Here's something that'll ruffle a few feathers: most of the leadership training happening in Australian workplaces is about as useful as a chocolate teapot. I've been consulting with businesses across Melbourne, Sydney, and Brisbane for the past 18 years, and I can count on one hand the number of managers who've actually emerged from professional development programs as genuinely better leaders.

The problem isn't that we're not investing enough money. Christ, some companies are throwing $15,000 per head at these courses. The problem is we're teaching the wrong bloody skills.

What We're Getting Wrong About Leadership Development

Walk into any corporate training room and you'll hear the same buzzwords flying around: "emotional intelligence," "strategic thinking," "change management." All important stuff, don't get me wrong. But we're missing the fundamentals that actually make someone worth following.

Last month I sat through a leadership workshop in Perth where they spent three hours teaching executives how to "cascade vision statements." Meanwhile, none of these people could have a decent conversation with their own teams about why someone was struggling with their workload. It's like teaching someone to design a skyscraper when they can't build a bloody letterbox.

### WHAT NEEDS TO BE DONE
According to the passage on leadership training, how many hours did the workshop in Perth spend teaching executives how to "cascade vision statements"?

### INFORMATION PROVIDED

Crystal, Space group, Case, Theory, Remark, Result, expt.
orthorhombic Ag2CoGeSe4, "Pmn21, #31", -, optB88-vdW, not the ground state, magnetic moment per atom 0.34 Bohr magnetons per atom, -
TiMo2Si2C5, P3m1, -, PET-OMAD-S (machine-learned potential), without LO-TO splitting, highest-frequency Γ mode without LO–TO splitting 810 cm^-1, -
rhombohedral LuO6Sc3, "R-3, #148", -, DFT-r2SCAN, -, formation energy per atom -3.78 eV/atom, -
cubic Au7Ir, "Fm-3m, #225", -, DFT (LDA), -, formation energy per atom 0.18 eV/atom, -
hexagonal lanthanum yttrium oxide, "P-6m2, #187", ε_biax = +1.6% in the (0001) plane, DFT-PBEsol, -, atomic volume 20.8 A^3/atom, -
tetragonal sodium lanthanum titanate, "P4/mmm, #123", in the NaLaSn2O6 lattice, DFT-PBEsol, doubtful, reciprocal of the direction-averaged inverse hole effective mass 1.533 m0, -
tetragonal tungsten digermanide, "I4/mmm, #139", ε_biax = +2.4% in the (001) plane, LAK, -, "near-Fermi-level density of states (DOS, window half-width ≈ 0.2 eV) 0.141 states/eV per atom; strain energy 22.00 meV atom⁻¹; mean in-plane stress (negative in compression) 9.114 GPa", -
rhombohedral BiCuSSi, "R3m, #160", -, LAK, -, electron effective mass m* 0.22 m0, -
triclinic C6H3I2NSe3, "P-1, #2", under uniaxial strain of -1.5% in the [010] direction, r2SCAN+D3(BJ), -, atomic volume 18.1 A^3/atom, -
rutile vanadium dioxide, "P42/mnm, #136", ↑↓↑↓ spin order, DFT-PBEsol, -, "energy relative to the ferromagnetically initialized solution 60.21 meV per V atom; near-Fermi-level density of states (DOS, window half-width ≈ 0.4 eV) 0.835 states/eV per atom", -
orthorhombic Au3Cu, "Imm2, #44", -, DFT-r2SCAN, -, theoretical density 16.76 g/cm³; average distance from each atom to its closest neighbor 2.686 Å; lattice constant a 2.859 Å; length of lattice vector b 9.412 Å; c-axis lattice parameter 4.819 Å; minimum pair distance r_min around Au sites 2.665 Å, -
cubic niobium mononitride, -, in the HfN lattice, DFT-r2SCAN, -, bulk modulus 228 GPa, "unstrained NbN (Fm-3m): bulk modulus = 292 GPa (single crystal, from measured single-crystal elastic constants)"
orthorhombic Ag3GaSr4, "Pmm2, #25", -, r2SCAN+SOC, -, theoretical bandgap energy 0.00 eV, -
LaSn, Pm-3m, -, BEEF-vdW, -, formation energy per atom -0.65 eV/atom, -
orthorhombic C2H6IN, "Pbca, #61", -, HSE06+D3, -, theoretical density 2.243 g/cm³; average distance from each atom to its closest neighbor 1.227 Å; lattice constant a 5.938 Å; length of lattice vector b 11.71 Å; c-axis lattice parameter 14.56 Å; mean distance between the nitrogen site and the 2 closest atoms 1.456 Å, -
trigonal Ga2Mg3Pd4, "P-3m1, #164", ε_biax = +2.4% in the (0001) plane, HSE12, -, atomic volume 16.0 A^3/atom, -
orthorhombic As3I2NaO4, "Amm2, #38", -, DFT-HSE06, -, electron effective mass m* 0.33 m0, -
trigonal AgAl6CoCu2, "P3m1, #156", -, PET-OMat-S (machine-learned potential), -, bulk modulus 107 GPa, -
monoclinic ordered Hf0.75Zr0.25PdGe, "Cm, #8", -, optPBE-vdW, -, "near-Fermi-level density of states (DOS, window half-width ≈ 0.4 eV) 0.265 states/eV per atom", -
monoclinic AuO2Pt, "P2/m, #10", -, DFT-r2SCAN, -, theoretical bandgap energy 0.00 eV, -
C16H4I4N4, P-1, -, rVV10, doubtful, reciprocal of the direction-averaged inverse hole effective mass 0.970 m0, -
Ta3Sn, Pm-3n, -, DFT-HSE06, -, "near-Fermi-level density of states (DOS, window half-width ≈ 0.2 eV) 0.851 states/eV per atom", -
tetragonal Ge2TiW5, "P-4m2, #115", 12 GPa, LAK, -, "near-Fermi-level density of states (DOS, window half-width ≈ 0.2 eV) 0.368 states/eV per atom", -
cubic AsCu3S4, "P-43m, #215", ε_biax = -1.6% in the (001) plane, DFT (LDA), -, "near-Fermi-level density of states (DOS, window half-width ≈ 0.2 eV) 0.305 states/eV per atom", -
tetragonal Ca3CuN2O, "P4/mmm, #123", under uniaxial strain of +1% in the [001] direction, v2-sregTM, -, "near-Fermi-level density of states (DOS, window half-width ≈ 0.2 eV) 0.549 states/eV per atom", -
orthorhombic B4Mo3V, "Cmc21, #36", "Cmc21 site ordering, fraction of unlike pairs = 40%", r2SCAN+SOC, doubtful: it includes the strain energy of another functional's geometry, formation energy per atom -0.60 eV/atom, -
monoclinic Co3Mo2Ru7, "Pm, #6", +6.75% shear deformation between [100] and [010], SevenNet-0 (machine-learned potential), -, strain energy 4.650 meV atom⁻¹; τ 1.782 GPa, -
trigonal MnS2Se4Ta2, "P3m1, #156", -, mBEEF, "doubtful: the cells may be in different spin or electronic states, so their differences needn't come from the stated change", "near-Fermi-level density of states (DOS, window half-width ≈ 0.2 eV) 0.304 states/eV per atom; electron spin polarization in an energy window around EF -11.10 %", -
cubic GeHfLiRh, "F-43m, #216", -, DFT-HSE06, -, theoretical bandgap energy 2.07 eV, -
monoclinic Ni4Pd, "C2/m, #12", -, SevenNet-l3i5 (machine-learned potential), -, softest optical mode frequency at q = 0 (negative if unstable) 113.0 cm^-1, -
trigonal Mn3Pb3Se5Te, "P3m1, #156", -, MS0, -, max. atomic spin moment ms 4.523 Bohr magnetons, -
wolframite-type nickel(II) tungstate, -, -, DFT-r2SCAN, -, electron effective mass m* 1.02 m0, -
...
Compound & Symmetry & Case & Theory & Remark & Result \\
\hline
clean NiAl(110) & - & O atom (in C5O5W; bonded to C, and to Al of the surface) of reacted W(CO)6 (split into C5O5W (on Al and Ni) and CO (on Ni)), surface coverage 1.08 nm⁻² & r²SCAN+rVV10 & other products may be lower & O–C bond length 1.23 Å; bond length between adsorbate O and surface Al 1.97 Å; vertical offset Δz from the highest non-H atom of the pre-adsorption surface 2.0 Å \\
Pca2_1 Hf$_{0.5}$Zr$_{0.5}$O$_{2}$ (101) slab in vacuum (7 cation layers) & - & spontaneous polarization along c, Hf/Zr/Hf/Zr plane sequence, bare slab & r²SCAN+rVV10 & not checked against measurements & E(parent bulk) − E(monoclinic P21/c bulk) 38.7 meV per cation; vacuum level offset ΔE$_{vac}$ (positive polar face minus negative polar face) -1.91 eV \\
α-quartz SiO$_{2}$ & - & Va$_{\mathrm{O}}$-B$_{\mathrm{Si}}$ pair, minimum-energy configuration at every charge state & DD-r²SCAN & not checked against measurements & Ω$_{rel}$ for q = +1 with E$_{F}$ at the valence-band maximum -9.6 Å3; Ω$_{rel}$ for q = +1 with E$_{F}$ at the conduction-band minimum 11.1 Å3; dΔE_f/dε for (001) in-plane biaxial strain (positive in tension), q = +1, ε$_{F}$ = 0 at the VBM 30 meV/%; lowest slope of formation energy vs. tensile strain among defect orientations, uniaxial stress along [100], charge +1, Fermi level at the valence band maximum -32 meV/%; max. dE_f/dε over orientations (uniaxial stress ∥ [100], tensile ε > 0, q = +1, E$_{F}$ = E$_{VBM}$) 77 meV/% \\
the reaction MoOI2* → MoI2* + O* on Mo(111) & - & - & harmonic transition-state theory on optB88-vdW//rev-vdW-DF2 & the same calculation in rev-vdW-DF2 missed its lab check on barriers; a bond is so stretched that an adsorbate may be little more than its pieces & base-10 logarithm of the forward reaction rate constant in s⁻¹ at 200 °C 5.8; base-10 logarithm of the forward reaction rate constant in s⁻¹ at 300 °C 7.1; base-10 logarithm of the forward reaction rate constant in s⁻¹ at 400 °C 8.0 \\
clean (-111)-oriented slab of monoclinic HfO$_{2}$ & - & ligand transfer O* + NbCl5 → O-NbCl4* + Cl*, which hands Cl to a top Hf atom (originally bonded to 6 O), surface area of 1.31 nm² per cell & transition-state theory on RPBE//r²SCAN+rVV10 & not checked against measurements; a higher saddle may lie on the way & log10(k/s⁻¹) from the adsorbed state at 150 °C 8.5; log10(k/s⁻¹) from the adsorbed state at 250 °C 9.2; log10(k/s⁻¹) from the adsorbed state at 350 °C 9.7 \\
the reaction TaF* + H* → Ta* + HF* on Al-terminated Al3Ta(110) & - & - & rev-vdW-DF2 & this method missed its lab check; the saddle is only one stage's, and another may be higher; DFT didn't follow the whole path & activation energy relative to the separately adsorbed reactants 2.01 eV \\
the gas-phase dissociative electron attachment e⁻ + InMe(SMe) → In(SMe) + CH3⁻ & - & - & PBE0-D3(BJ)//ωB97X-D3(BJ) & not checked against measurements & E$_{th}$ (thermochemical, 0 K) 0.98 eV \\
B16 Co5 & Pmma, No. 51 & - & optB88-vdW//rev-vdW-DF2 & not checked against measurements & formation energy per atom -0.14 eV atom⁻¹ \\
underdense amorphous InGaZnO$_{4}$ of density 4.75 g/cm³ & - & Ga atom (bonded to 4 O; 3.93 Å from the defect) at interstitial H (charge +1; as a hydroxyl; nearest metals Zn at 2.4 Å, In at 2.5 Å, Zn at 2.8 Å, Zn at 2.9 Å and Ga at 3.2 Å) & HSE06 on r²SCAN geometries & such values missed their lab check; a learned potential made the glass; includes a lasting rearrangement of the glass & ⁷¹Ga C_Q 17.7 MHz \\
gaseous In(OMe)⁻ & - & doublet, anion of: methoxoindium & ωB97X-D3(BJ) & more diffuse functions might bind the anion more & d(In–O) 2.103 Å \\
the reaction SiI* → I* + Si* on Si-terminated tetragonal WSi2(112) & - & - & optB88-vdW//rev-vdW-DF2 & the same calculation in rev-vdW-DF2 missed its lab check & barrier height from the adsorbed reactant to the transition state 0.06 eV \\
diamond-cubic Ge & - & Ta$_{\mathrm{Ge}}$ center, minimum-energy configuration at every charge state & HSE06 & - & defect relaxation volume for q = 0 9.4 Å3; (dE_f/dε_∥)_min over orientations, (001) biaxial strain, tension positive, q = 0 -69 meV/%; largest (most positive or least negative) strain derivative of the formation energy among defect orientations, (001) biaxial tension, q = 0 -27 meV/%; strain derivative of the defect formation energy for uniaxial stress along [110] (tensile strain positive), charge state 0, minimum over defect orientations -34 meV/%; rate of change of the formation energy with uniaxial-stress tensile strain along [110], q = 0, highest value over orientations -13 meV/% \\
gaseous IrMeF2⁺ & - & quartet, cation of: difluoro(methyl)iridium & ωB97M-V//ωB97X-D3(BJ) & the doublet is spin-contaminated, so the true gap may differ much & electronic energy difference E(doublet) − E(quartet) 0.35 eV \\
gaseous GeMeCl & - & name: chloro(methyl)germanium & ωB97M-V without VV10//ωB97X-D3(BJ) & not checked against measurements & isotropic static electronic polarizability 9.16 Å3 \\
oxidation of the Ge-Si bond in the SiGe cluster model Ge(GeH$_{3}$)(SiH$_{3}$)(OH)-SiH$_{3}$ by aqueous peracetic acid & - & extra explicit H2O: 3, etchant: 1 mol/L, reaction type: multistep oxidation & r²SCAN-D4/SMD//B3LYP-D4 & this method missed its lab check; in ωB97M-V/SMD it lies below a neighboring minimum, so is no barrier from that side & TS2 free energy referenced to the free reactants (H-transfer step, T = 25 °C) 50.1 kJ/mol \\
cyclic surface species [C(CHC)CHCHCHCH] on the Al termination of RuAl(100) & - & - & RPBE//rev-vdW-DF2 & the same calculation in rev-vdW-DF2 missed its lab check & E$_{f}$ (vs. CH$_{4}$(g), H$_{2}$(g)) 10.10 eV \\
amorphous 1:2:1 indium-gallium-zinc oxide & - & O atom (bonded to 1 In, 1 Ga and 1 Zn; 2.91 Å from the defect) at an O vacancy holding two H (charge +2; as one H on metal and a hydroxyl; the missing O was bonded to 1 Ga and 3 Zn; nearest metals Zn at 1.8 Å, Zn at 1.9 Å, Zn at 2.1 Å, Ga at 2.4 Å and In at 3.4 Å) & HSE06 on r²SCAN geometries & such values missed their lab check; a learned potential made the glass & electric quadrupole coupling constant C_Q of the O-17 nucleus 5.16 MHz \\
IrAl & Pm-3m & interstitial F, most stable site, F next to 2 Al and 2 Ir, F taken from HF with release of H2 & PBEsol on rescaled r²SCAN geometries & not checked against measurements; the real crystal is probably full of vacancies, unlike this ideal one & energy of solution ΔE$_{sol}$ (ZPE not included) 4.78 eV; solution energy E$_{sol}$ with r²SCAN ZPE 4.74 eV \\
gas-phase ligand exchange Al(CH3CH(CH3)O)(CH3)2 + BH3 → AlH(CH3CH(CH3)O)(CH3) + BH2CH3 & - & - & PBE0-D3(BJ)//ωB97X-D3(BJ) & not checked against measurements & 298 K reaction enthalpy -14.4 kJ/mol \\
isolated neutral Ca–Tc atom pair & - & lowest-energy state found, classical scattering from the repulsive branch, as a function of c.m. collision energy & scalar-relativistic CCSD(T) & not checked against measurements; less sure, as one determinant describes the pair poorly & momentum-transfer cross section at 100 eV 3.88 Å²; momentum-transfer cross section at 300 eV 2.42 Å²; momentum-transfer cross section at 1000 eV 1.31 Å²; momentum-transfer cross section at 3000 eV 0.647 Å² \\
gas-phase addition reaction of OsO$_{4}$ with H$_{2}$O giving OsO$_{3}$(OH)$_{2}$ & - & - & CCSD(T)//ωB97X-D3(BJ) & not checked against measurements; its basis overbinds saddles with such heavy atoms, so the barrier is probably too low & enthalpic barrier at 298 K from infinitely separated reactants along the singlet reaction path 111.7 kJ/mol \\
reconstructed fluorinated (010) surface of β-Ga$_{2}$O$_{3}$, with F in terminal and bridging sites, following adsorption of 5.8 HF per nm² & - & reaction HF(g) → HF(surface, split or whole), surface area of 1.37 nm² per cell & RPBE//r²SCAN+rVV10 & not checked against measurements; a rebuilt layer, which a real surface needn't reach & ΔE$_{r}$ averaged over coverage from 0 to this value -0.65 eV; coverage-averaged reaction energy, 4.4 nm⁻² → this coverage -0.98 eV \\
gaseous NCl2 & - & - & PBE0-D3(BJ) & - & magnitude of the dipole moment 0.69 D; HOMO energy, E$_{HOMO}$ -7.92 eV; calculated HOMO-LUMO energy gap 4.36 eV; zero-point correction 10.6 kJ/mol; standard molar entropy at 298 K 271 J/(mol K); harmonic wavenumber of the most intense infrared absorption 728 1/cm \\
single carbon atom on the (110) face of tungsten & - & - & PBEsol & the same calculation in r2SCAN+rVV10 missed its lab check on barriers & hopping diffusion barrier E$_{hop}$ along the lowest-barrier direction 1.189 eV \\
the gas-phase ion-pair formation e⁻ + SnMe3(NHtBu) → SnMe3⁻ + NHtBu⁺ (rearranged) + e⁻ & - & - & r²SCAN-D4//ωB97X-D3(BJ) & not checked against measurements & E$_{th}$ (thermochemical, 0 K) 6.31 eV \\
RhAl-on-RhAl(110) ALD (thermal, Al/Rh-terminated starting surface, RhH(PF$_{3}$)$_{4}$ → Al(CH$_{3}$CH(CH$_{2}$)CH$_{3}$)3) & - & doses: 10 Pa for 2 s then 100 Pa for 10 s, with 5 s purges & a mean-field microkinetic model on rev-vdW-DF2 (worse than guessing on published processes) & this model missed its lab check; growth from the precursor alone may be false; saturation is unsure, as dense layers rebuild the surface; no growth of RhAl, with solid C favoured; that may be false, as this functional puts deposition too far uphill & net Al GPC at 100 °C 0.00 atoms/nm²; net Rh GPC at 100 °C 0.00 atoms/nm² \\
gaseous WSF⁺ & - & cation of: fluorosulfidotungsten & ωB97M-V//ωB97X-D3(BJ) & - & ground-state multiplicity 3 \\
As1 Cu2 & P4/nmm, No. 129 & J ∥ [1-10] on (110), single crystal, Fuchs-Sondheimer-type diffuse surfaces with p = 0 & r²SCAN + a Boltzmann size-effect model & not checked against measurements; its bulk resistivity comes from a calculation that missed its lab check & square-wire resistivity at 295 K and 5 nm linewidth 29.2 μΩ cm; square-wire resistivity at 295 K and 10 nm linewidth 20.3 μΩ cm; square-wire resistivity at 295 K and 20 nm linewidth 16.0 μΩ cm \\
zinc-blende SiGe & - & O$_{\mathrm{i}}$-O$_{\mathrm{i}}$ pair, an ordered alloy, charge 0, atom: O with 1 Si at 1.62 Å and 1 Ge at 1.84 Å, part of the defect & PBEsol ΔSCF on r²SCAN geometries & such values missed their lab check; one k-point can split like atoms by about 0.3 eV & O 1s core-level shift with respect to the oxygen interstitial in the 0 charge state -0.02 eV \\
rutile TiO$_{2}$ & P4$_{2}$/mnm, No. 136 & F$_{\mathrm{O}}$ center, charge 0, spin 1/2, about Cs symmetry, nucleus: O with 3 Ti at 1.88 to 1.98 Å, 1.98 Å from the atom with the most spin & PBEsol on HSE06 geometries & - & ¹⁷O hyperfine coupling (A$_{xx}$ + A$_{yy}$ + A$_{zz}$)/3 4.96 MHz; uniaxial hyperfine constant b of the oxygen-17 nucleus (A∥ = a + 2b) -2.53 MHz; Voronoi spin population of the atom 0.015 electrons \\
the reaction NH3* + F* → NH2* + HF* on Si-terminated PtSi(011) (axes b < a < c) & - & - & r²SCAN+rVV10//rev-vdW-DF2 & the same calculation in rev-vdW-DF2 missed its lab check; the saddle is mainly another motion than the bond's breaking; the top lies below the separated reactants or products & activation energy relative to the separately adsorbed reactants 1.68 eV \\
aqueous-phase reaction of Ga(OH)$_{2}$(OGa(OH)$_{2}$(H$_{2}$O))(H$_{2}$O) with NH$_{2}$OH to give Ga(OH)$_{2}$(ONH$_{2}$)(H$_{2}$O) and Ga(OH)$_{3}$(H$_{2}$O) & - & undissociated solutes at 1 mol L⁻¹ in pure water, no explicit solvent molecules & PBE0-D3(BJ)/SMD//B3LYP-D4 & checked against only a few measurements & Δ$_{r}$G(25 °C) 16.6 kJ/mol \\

### SOLUTION TO THIS PROBLEM
Three hours.